NPR Review: THE PAPER MENAGERIE by Ken Liu
Ah, this book.
This review was very hard to write. Reviews are usually relatively simple work for me; I read a book, and as I’m reading it I figure out the things it’s doing and what I want to say about those things, infused with various degrees of enthusiasm and/or thoughtfulness. I try to find an angle into talking about the book, a means of bridging the gap between the work the book is doing and my experience of it as a reader.
This book, though. As I read it I kept needing to slow clap (and/or violently weep). I kept seeing its project, whole and intricate and interlocking and beautiful and painfully well-wrought, and the elegant simplicity of its vastness kept stealing my speech. I hardly touch at all, for instance, on how I feel the book is organized into two halves, each heralded by an invocation of record-keeping and story-telling (“The Bookmaking Habits of Select Species” and “An Advanced Reader’s Picture Book of Comparative Cognition” respectively) that lays out a map for the careful probing of concepts and character. But it’s there, and it’s important, and it’s for you to discover.

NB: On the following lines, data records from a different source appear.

{"compound": "Rh(111)/BeAl2O4(101) interface", "method": "ML-r2SCAN+rVV10 with HSE06 band edges", "n-type barrier height [eV]": 5.02}
{"compound": "monolayer WSi2N4 on PdBi2", "method": "ML-r2SCAN+rVV10", "W_ad (unrelaxed) [J/m²]": 0.31}
{"compound": "AuIn2 in contact with ZnO(10-10)", "method": "ML-DFT (r2SCAN)", "interfacial energy γ [J/m²]": 0.93}
{"compound": "amorphous SiO2/HfO2 with a mixed-oxide dipole layer (75% Mo, 25% V)", "method": "ML-DFT (r2SCAN)", "remark": "a learned potential made the glass; this method failed a lab check; the HfO2 is largely crystalline", "ΔV_th [V]": -0.240}
{"compound": "Ta-Ti-Ge-O glass (cation ratio Ta:Ti:Ge = 76:13:11)", "method": "ML-r2SCAN+rVV10", "remark": "a learned potential made the glass", "formation energy [eV/atom]": -2.92}
{"compound": "film of LaZn5(11-21) [P6/mmm] on Ni2Si(001) [Pnma]", "method": "ML-r2SCAN+rVV10", "remark": "this method failed a lab check", "work of separation W_sep [J/m²]": 3.19}
{"compound": "orthorhombic K6TaNbTe2S6", "space_group": "Pnma", "method": "ML-r2SCAN+rVV10", "valence-band hole effective mass [mₑ]": 2.74}
{"compound": "orthorhombic Rb2KNpO5", "space_group": "Immm", "method": "ML-DFT (r2SCAN)", "estimated band gap [eV]": 1.29}
{"compound": "monoclinic Cu2Ga2TeS3", "space_group": "C2", "system": "chlorine-on-sulfur substitution (Cl_S), under the most favorable growth conditions for the defect", "method": "ML-r2SCAN with HSE06 band edges", "remark": "further charges may be stable", "defect formation energy E^f for a mid-gap Fermi level [eV]": 0.92}
{"compound": "GaGeTe(0001) [R-3m] with a Nb(110) [Im-3m] overlayer", "method": "ML-r2SCAN+rVV10 with HSE06 band edges", "remark": "this method failed a lab check", "n-type barrier height [eV]": 0.54}
{"compound": "AlAsSb (Sb fraction 0.0625)/InAlAs (In fraction 0.75) heterostructure, pseudomorphic on InAs(001)", "method": "ML-HSE06 + spin-orbit coupling", "remark": "this method failed a lab check", "valence band discontinuity ΔE_v (positive if higher in AlAs0.9375Sb0.0625) [eV]": -0.04}
{"compound": "tetragonal Ta4WRu", "space_group": "P4/mmm", "method": "ML-DFT (r2SCAN)", "estimated band gap [eV]": 0.00}
{"compound": "Fe(110) on YVO4(110) (zircon structure)", "method": "ML-r2SCAN+rVV10 with HSE06 band edges", "n-type barrier height [eV]": 0.41}
{"compound": "triclinic Zn2V4O9", "space_group": "P-1", "method": "ML-r2SCAN+U", "formation energy [eV/atom]": -2.28}
{"compound": "monoclinic Ag2CdSiTeSe3", "space_group": "Cm", "system": "holmium-on-cadmium substitution (Ho_Cd)", "method": "ML-DD-RSH-CAM", "remark": "further charges may be stable; 4f levels left out", "(+1/0) donor level above the valence band [eV]": 1.40}
{"compound": "cubic Ni2ZrIn", "space_group": "Fm-3m", "system": "(110) face", "method": "ML-BEEF-vdW, on RPBE's structures", "adsorption energy ΔE_N calculated with the BEEF-vdW functional [eV]": -1.54}
{"compound": "tetragonal WNiRh2", "space_group": "P4/mmm", "system": "(001) face", "method": "ML-DFT (r2SCAN)", "r²SCAN ΔE_ads(H) [eV]": -0.69}
{"compound": "Al3SbPPt3C2", "space_group": "Cmcm", "method": "ML-DFT (r2SCAN)", "bulk elastic modulus [GPa]": 155}
{"compound": "ZnSb(010) [Pbca]/SrP(10-10) [P-62m] heterojunction", "method": "ML-r2SCAN+rVV10 with HSE06 band edges", "valence band discontinuity ΔE_v (positive if higher in ZnSb) [eV]": 0.38}
{"compound": "orthorhombic Y6Ni2Sn", "space_group": "Immm", "method": "ML-DFT (r2SCAN)", "bulk elastic modulus [GPa]": 59}
{"compound": "NbIr on Si(111), with segregated Cl", "method": "ML-DFT (r2SCAN)", "interfacial energy γ [J/m²]": -0.05}
{"compound": "triclinic Sr3B9BrN2", "space_group": "P1", "system": "(1-11) face, from the bulk band edges", "method": "ML-DFT (r2SCAN)", "ionisation energy [eV]": 3.67}
{"compound": "Bi2P6WO21", "space_group": "C2", "method": "ML-hybrid DFT (HSE06)", "ε_inf": 3.11}
{"compound": "amorphous Zr58Ga25Ni17", "method": "ML-DFT (r2SCAN)", "remark": "a learned potential made the glass; the modulus is about 15% above a fully relaxed glass's", "Young's modulus E [GPa]": 91}
{"compound": "orthorhombic CaSi6N8", "space_group": "Imm2", "system": "boron-on-nitrogen substitution (B_N)", "method": "ML-hybrid DFT (HSE06)", "remark": "further charges may be stable", "acceptor ionization energy (0/-1) [eV]": 2.35}
{"compound": "Se-Te-As glass (26 at.% Te and 8 at.% As, balance Se)", "method": "ML-r2SCAN with HSE06's shift", "remark": "a learned potential made the glass; this method failed a lab check", "estimated Tauc gap [eV]": 0.96}
{"compound": "Pb(110)/ML PtTe2 junction", "method": "ML-r2SCAN+rVV10", "W_ad (unrelaxed) [J/m²]": 0.55}
{"compound": "silicon zinc aluminum tungsten oxide glass (Si0.3Zn0.3Al0.28W0.12O1.68)", "method": "ML-DFT (r2SCAN)", "remark": "a learned potential made the glass", "zero-frequency dielectric constant": 7.8}
{"compound": "orthorhombic ScIrS3", "space_group": "Pnma", "system": "interstitial hydrogen (H_i), under the most favorable growth conditions for the defect", "method": "ML-r2SCAN+rVV10 with HSE06 band edges", "remark": "further charges may be stable", "defect formation energy E^f for a mid-gap Fermi level [eV]": 1.65}
{"compound": "In0.25Ga0.75As0.875Sb0.125/CdSTe (Te fraction 0.3125) heterostructure, pseudomorphic on InP(001)", "method": "ML-HSE06 + spin-orbit coupling", "remark": "this method failed a lab check", "valence band discontinuity ΔE_v (positive if higher in In0.25Ga0.75As0.875Sb0.125) [eV]": 0.64}
{"compound": "LiMgYTeSe2", "space_group": "R3m", "system": "(01-15) surface", "method": "ML-DFT (r2SCAN)", "surface energy γ [J/m²]": 0.47}
{"compound": "ML MoS2/a-Sc0.8Al0.2O1.5 interface", "method": "ML-r2SCAN with hybrid band edges", "remark": "a learned potential made the glass; this method failed a lab check", "conduction band discontinuity ΔE_c (positive if higher in Sc0.8Al0.2O1.5) [eV]": 2.79}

Anyway here is a bit from the review, as opposed to bits of what I didn’t put in the review.
I have never been so moved by a collection of short fiction. I was at times afraid to read more. Every single story struck chords in me profound enough to hurt, whether about the love and cruelty of families; the melancholy of thermodynamics; the vicious unfairness of history and the humbling grace with which people endure its weight. Stories so often take us out of ourselves; Liu’s stories went deep into my marrow, laying bare painful truths, meticulously slicing through the layers of pearl to find the grain of sand at its heart.
Make sure to read the Preface too. It’s — bah, I need to stop or we’ll be here all day. It’s a landmark collection from a ridiculously talented human. Let’s leave it there for now.